TASK INSTRUCTIONS> Go through each line of the records below and count those with the word "lowest". Give only the count.

Stored items:

Crystal	Symmetry	Case	Functional	Remark	Result	lab value
RaSm2W4O16	C2/c	-	DFT-HSE06	4f moments left out	net spin moment 0.0 Bohr magnetons per atom	-
AlB2-type CaGa2	P6/mmm	(0001) surface, sites: 1	RPA, on RPBE's structures	-	E_ads(H) from the RPA -0.46 eV	-
CaY2Te3	P-3m1	-	r2SCAN+rVV10	-	net spin moment 0.0 Bohr magnetons per atom	-
Ba4HfO6	R-3c	-	an estimate of Ce³⁺'s light (PBEsol ΔSCF and a learned potential's force constants, scaled to measurement)	-	est. Ce(III) 5d-to-4f transition energy in emission 1.92 eV	-
HfSnO4	P2/c	(1 1 0)-oriented surface	DFT-r2SCAN	-	E_surf 1.5 J/m^2	-
Mg2Ag6Ga	P42/mnm	-	r2SCAN+rVV10	-	net spin moment 0.0 Bohr magnetons per atom	-
tellurobismuthite (Bi2Te3)	-	-	r2SCAN+D4	-	formation energy from the elements -0.3 eV/atom	formation enthalpy -78.24 kJ/mol (298 K)
TaCoNi2	Amm2	neutral Ni vacancy, Ni-rich chemical potentials	DFT-r2SCAN	-	E_f 1.8 eV	-
melilite-type Ba2CdGe2O7	-	-	r2SCAN+rVV10	-	formation energy from the elements -2.3 eV/atom	-
Ti3SnO8	P2/m	-	DFT-r2SCAN	-	self-trapped hole (STH) binding energy 0.17 eV; self-trapped hole level depth 1.16 eV	-
PdSe2	C2/c	-	G0W0@r2SCAN, before the exciton	-	calculated G0W0 band gap without excitonic effects 0.34 eV	-
Zr3TlO	Cmcm	-	DFT-r2SCAN	-	net spin moment 0.0 Bohr magnetons per atom	-
Ba2V5O9	P4/mmm	-	DFT-r2SCAN	-	formation energy from the elements -2.7 eV/atom	-
HgSiF6	R-3	-	r2SCAN+rVV10	-	formation energy from the elements -2.8 eV/atom	-
alpha-rhombohedral B	-	-	GW (G0W0@r2SCAN)	-	calculated Eg 2.1 eV	B (β-rhombohedral, R-3m): band gap 1.56 eV (intrinsic, approximate)
EuNi2Sb2	I4/mmm	(1 1 6)-oriented surface	r2SCAN+rVV10	-	E_surf 0.9 J/m^2	-
Ag16Cu8PdO4(PO4)7	P1	-	DFT-HSE06	-	calculated Eg 1.0 eV	-
ordered Zr0.5Ti0.5B2	P6/mmm	-	r2SCAN+rVV10	-	net spin moment 0.0 Bohr magnetons per atom	-
ZrVTc	Imma	-	DFT-r2SCAN	-	K0 193 GPa	-
MgZrN2	P3m1	-	DFT-r2SCAN	-	calculated Eg 2.6 eV	-
PtAsS	P2_13	neutral Pt vacancy	DFT-r2SCAN	-	M_tot(with vacancy) − M_tot(pristine) 0.00 Bohr magnetons	-
CaCu2S2	P-3m1	-	an optimally tuned hybrid (PBE-based)	-	tuned percentage of short-range HF exchange 25.6 %; ⟨r²⟩ − ⟨r⟩² of the Wannier function used for tuning 2.47 Å²	-
FeIn(BO3)2	R-3	-	r2SCAN+U	-	K0 185 GPa	-
Zr2PtAl3	R-3m	-	DFT-r2SCAN	-	shear modulus 94 GPa; Young's modulus 231 GPa	-
Hf4BN3	Pm-3m	-	DFT-PBEsol	-	volumetric mass density 13.39 g/cm³; E_hull (compound itself excluded from the hull) 12 meV/atom; DOS at EF 0.27 per eV per atom	-
AsTeSe	C2/m	-	r2SCAN+rVV10	-	formation energy from the elements 0.0 eV/atom	-
thortveitite-type Sc2Si2O7	-	-	r2SCAN0	-	atomic volume 11 Å^3/atom	volume 11.47 Å³/atom (diffraction)
diopside (CaMgSi2O6)	C2/c	-	DFT-r2SCAN	-	shear modulus 74 GPa; Young's modulus 182 GPa	shear modulus 67 GPa (pyroxene, 300 K), Young's modulus 165 GPa (diopside, polycrystal, quasi-isotropic average)
beta-MgMoO4	-	interstitial Na atom	r2SCAN, against HSE06's band edges	-	defect donor level below the conduction band edge 1.53 eV; deepest defect energy level (above the VBM or below the CBM, whichever is closer) 1.53 eV	-
melilite-type Ca2BeSi2O7	-	-	G0W0 with the Bethe-Salpeter equation (from r2SCAN)	estimated for the indirect exciton, with the direct one at 7.78 eV	calculated optical energy gap from BSE on top of G0W0 7.48 eV	-
PdCrO2	R-3m	-	DFT-r2SCAN	-	maximum local magnetic moment 2.34 Bohr magnetons; μ_0M_s 0.00 T; abs(P(EF)) 0.00 %; energy gain of the FM state over the most stable alternative spin configuration -38 meV per magnetic atom	ordered moment 2.2 μB (delafossite, single crystal, for Cr, 2 K, single-crystal neutron diffraction)
Ho6Ni2Ga	Immm	(0 1 1)-oriented surface, ISPIN = 1	DFT-r2SCAN	-	E_surf 1.2 J/m^2	-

La2Si2O7 with an amorphous structure, reaction La-O + HF → La-F + H-O of one molecule with one La-O bond, at one 2.51 Å bond picked as typical, with the attacked La bonded to 7 O, and the leaving O to 1 Si and 2 La at angles of 97° and 136° to the bond, before the molecule comes
functional: r2SCAN+rVV10
remark: a learned potential made the glass
atoms-in-molecules (AIM) charge on the La undergoing attack: 2.21 e
q_Bader(leaving O): -1.54 e

La2O3 with an amorphous structure, reaction La-O + HF → La-F + H-O of one molecule with one La-O bond, at one 2.46 Å bond picked as typical, with the attacked La bonded to 7 O, and the leaving O to 4 La at angles of 104°, 106° and 135° to the bond, in the product
functional: r2SCAN+rVV10
remark: a learned potential made the glass; other bonds change too; the molecule falls apart with no barrier
atoms-in-molecules (AIM) charge on the La undergoing attack: 2.06 e
q_Bader(leaving O): -1.38 e
QTAIM charge of the molecule's F atom: -0.83 e
net Bader charge on the transferring H: 0.61 e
Crystal  Symmetry  Theory  Mean interlayer d-spacing [Å]
YTaSe6  Pm  PBE+D3(BJ)  9.549
monoclinic Mo4 S5 Se1 Te2  Cm, monoclinic  r²SCAN+D3(BJ)  6.560
monoclinic Pt3 S2 Se4  C2/m, monoclinic  PBE+D3(BJ)  4.781
monoclinic Mo3 S8 W1  Cm, monoclinic  PBE+D3(BJ)  5.995
monoclinic S1 Se3 Sn2  C2/m, monoclinic  PBE+D3(BJ)  5.978
monoclinic Hf2 S6 Zr1  C2/m, monoclinic  PBE+D3(BJ)  5.742
Zr2S2SeTe  Pm  PBE+D3(BJ)  6.111
Zr2Se3S  Cm  PBE+D3(BJ)  5.962
monoclinic C2 Fe1 N2 S2  C2/m, monoclinic  rev-vdW-DF2  5.951
HfSSe  C2/m  PBE+D3(BJ)  5.978
Bi2Sb2Se3TeS2  Pm  PBE+D3(BJ)  9.509
monoclinic S1 Se1 Sn1  C2/m, monoclinic  PBE+D3(BJ)  5.956
monoclinic Pt1 S1 Te3 Ti1  Pm, monoclinic  PBE+D3(BJ)  5.933
monoclinic Se3 Te1 Ti1 Zr1  Pm, monoclinic  PBE+D3(BJ)  6.148
monoclinic Hf2 S3 Se3 Sn1  Cm, monoclinic  PBE+D3(BJ)  5.981
monoclinic Ga3 In1 Se4  P21/m, monoclinic  r²SCAN+D3(BJ)  8.170
monoclinic Ga1 In1 Se2  C2/m, monoclinic  PBE+D3(BJ)  4.429
monoclinic Fe1 P1 Te3  C2/m, monoclinic  rVV10  6.305
monoclinic Hf1 Se2 Sn1 Te2  Pm, monoclinic  r²SCAN+D3(BJ)  6.616
monoclinic Ca1 Cd1 Cl4  C2/m, monoclinic  PBE+D3(BJ)  5.775
monoclinic S1 Se5 Sn3  Cm, monoclinic  r²SCAN+D3(BJ)  6.189
monoclinic Sb4 Se1 Te5  Cm, monoclinic  PBE+D3(BJ)  9.870
monoclinic Co1 I4 Ni1  C2/m, monoclinic  rev-vdW-DF2  6.399
Ge5SiP6  Cm  PBE+D3(BJ)  5.997
monoclinic Pt1 Se8 Sn3  C2/m, monoclinic  rev-vdW-DF2  5.885
Ta2PdS6  C2/m  PBE+D3(BJ)  5.696
monoclinic hafnium trisulphide  P21/m, monoclinic  PBE+D3(BJ)  8.805
monoclinic Se8 Sn3 Ta1  P2/m, monoclinic  PBE+D3(BJ)  5.988
monoclinic Bi2 Sb2 Se3 Te3  Pm, monoclinic  PBE+D3(BJ)  9.832
TaWS4  Cm  PBE+D3(BJ)  5.947
monoclinic Hf1 S5 Se1 Sn2  Cm, monoclinic  PBE+D3(BJ)  5.861
monoclinic Mo1 S1 Te1  Cm, monoclinic  PBE+D3(BJ)  6.647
* Bi2Te3-type In2Te3 in R-3m, +1.2% biaxial strain in the (0001) plane: PBE+D2 D(E) averaged from about 0.2 eV below to about 0.2 eV above EF 0.278 states/eV per atom
* AlCuAuPt in Pmmm, external pressure of 9 GPa: WC D(E) averaged from about 0.2 eV below to about 0.2 eV above EF 0.353 states/eV per atom
* HgCoZr4 in I422: r²SCAN+rVV10 D(E) averaged from about 0.2 eV below to about 0.2 eV above EF 1.155 states/eV per atom
* Ti2W5 in Fmmm, +1.5% uniaxial strain along [001], other dimensions held: PBEsol D(E) averaged from about 0.2 eV below to about 0.2 eV above EF 0.904 states/eV per atom, elastic strain energy 3.784 meV atom⁻¹, uniaxial tensile stress (negative in compression) 5.464 GPa
* CsCl-type AlCo: LAK D(E) averaged from about 0.2 eV below to about 0.2 eV above EF 0.324 states/eV per atom
* L12 FePd3 in Pm-3m, biaxially strained by -1.2% in the (001) plane: WC D(E) averaged from about 0.2 eV below to about 0.2 eV above EF 0.815 states/eV per atom, average electron speed at the Fermi level 3.103 10⁵ m/s, degree of spin polarisation around EF -45.66 %, maximum local spin moment 3.312 Bohr magnetons [observed: unstrained FePd3 (AuCu3 type, Pm-3m): ordered moment 2.73 μB (for Fe, literature value, atomic order possibly incomplete)]
* CaMnCoP2 in I-4m2: PBEsol D(E) averaged from about 0.2 eV below to about 0.2 eV above EF 0.443 states/eV per atom
* NbSi3C2Ge2 in P3m1: PBE D(E) averaged from about 0.2 eV below to about 0.2 eV above EF 0.274 states/eV per atom
* Co2RbAs2 in I4/mmm: PBEsol D(E) averaged from about 0.2 eV below to about 0.2 eV above EF 0.437 states/eV per atom
* ThCr2Si2-type Pd2SrSb2 in I4/mmm, biaxially strained by -0.75% in the (001) plane: r2SCAN D(E) averaged from about 0.2 eV below to about 0.2 eV above EF 0.357 states/eV per atom
* Nb4Ta2C3 in P-3m1, ε_[1-100] = +1.5%, uniaxial: rev-vdW-DF2 (remark: doubtful) D(E) averaged from about 0.2 eV below to about 0.2 eV above EF 0.377 states/eV per atom
* Hf3TaS6Se2, sheet, +1.5% biaxial strain in its plane: PBE+rVV10L D(E) averaged from about 0.2 eV below to about 0.2 eV above EF 0.313 states/eV per atom
* Sn2Ag3Pd3 in Pmm2: PBE D(E) averaged from about 0.2 eV below to about 0.2 eV above EF 0.405 states/eV per atom
* Cd5SSe2Te2 in Imm2: LDA (remark: doubtful) D(E) averaged from about 0.2 eV below to about 0.2 eV above EF 0.224 states/eV per atom
* SnRuSr2O6 in Fm-3m: LDA D(E) averaged from about 0.2 eV below to about 0.2 eV above EF 0.457 states/eV per atom, degree of spin polarisation around EF -73.62 %, maximum local spin moment 0.988 Bohr magnetons
* Sn2Cd2Ti2Zr in Fmmm: PBE D(E) averaged from about 0.2 eV below to about 0.2 eV above EF 0.801 states/eV per atom
* Ge2InGaTe5 in P3m1: LDA D(E) averaged from about 0.2 eV below to about 0.2 eV above EF 0.365 states/eV per atom
* Ti3Co3GeSi2 in P-62m, at 12 GPa: PW91 D(E) averaged from about 0.2 eV below to about 0.2 eV above EF 0.697 states/eV per atom
* MoW in Amm2: PBEsol D(E) averaged from about 0.2 eV below to about 0.2 eV above EF 0.541 states/eV per atom
* MoTiN2 in P-3m1: PBEsol (remark: doubtful) D(E) averaged from about 0.2 eV below to about 0.2 eV above EF 0.256 states/eV per atom
* CuCeSrO4 in I4mm, external pressure of 10 GPa: PBE (remark: doubtful) D(E) averaged from about 0.2 eV below to about 0.2 eV above EF 0.503 states/eV per atom
* Sn2Cd2S3Te in Pmmm: WC D(E) averaged from about 0.2 eV below to about 0.2 eV above EF 0.195 states/eV per atom
* NbSSe, sheet, +1.5% biaxial strain in its plane: GFN1-xTB (tight binding) D(E) averaged from about 0.2 eV below to about 0.2 eV above EF 1.561 states/eV per atom, elastic strain energy 3.504 meV atom⁻¹, avg. in-plane σ2D (tension > 0) 1.022 N/m
* MoTaSe4 in P-6m2: r²SCAN+rVV10 D(E) averaged from about 0.2 eV below to about 0.2 eV above EF 0.403 states/eV per atom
westerveldite (iron arsenide), ε_biax = +0.75% in the (100) plane | GGA-PBE | largest on-site spin moment 1.236 μ_B [observed: unstrained FeAs (MnP type, Pnma): ordered moment = 0.5 μB (for Fe, double-helical spin order)]
CuGaS2 (P3m1), -3% biaxial strain in the (0001) plane | GGA-PBE (remark: doubtful) | density of states within about 0.2 eV of the Fermi energy 0.080 states/eV per atom
scheelite-type hafnium germanate, uniaxially strained by +2.25% along [110] | GGA-PBE | ΔE vs. the undeformed cell 4.321 meV/atom | uniaxial stress σ (positive in tension) 5.741 GPa
PbSn2C3 (P3m1, #156), uniaxially strained by -3% along [0001] | r²SCAN | calculated energy gap 0.27 eV
Nb2Si2CGe3 (Cmm2, #35) | GGA-PBE | ΔH_f 0.27 eV per atom
ScAg2 (P6/mmm, #191), pressure: 3 GPa | GGA-PBEsol | lowest ω_opt(Γ) (< 0 if imaginary) 31.53 1/cm
BaCaTi2O6 (Fm-3m), +1% biaxial strain in the (110) plane | PET-OMAD-S (machine-learned potential) | lowest ω_opt(Γ) (< 0 if imaginary) -176.2 1/cm
titanium monosilicide (TiSi) (Cmmm, #65) | GGA-PBE | lowest ω_opt(Γ) (< 0 if imaginary) 135.3 1/cm
lanthanum scandate (LaScO3) (P3m1, #156), pressure: 4.5 GPa | r²SCAN | lattice parameter a 3.672 angstrom | unit-cell parameter c 5.746 angstrom | crystal density 5.738 g/cm³ | avg. NN distance r_NN 2.184 angstrom [observed: LaScO3 (perovskite, Pnma) at ambient pressure: density = 5.786 g/cm³ (from unit-cell volume)]
MgCo6Ga6 (P6/mmm, #191) | GGA-PBE | V/N 13.4 Å3/atom
MgSc2C2 (P-6m2), -1% biaxial strain in the (0001) plane | MACE-MPA-0 (machine-learned potential) | ΔE vs. the undeformed cell 2.206 meV/atom | average in-plane normal stress (+ tensile, − compressive) -2.404 GPa
fluorite-type PtAl2 (Fm-3m), -1% biaxial strain in the (001) plane | MS2 | density of states within about 0.2 eV of the Fermi energy 0.385 states/eV per atom | mean carrier speed at the Fermi energy 10.04 10⁵ m/s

Computed values

HfTiSi2 in Pmn21, (100) surface, 7.4 Å film by r2SCAN → density of states within about 0.2 eV of the Fermi level 0.522 states/eV per atom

Computed values

[hybrid DFT (HSE06)] C dangling bond (backed by three Si, a C adatom over a second-layer C) with added H near the interface of SiO2 on the polar faces of 4H-SiC, 0.4 Å into a-SiO2 from interface 1, SiO2/4H-SiC(0001) (Si face) (remark: one site in one model; this method missed its lab check): C-13 A_iso for the atom with the most unpaired spin in the +1 charge state = 28.5 MHz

Calculated properties

polar-face SiO₂/4H-SiC interface model 2, C dangling bond (backed by three Si) (charge -1; 0.8 Å into the 4H-SiC from the interface at the C face (000-1) of 4H-SiC; nearest its centre are C at 0.0 Å, Si at 1.8 Å and Si at 1.8 Å) in a stack; PBEsol on HSE06 geometries (remark: atoms' shifts narrowly missed their lab check; one small model of the interface); initial-state O 1s XPS shift produced by the defect at a single atomic site 3.5 Å from its center: -0.59 eV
Simulation summary

- Pd3Ti [P6_3/mmc], neutral V_{Pd} defect: r2SCAN with the RPA's correction formation energy of a neutral Pd vacancy including the random phase approximation correction 2.34 eV
- Pd2K2Se [I4/mmm]: r2SCAN meta-GGA formation energy from the elements -0.5 eV per atom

| formula | symmetry | system | functional | E_vac − EF [eV] |
|---|---|---|---|---|
| Au2BiSn | Pmmn, orthorhombic | (001) slab, 7.8 Å thick film | v2-sregTM | 4.33 |
| Sc2CoAl4Ge2 | I4/mmm | (100) surface, 4.0 Å film | LDA | 4.15 |
| Ni3Sn | I4/mmm, tetragonal | (100) slab, 3.8 Å thick film | PBEsol | 4.65 |
| AlCa2F8 | C2/m, monoclinic | (100) slab, 4.4 Å thick film | WC | 6.71 |
| PtPb2 | I4/mcm | (100) surface, 7.0 Å film | r2SCAN | 3.53 |
| Ge2SiTi3Zr3 | P-62m, hexagonal | (10-10) slab, 12.1 Å thick film | r2SCAN | 3.51 |
| Ti3Ir2NiIn2Al | - | (010) film, about 13 Å thick (on the ordered crystal's own axes) | LDA | 4.29 |
| Al3Pd | Pnma, orthorhombic | (100) slab, 16.8 Å thick film | PBEsol | 4.26 |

| compound | space group | functional | ΔHf [eV/atom] |
|---|---|---|---|
| Y₄CuI₅ (yttrium copper iodide) | C2/m, no. 12 | HSE06 | -1.13 |
| KLuZnTe₃ (potassium lutetium zinc telluride) | Cmcm, no. 63 | r2SCAN+rVV10 | -1.22 |
| ScAl₃N₄ (scandium aluminum nitride) | I4̄2m, no. 121 | HSE06 | -1.48 |
| pyrochlore lanthanum hafnate | - | HSE06 | -3.69 |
- hexagonal gallium mononitride, gallium-site lithium, charge +1, spin 3/2, about Cs symmetry, nucleus: Ga with 4 N at 1.93 to 1.96 Å, 1.96 Å from the atom with the most spin, mean of 2 alike: HSE06 (remark: a lower, rearranged state exists; the ground state is unsure; the isotropic part lacks core polarization) isotropic ⁶⁹Ga hyperfine coupling a -33.7 MHz, axial ⁶⁹Ga hyperfine coupling b (A∥ = a + 2b) 0.66 MHz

DFT results

Sr$_{2}$NbZrO$_{6}$ (#123) was studied in GGA-PBE (remark: doubtful: it includes the strain energy of another functional's geometry), where its formation energy equals -3.14 eV per atom.

Within DFT-LDA, Pb7GeO8 (Cm) (remark: doubtful: it includes the strain energy of another functional's geometry) is found to have a formation energy of -1.27 eV per atom.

ANSWER TO THIS EXERCISE> 3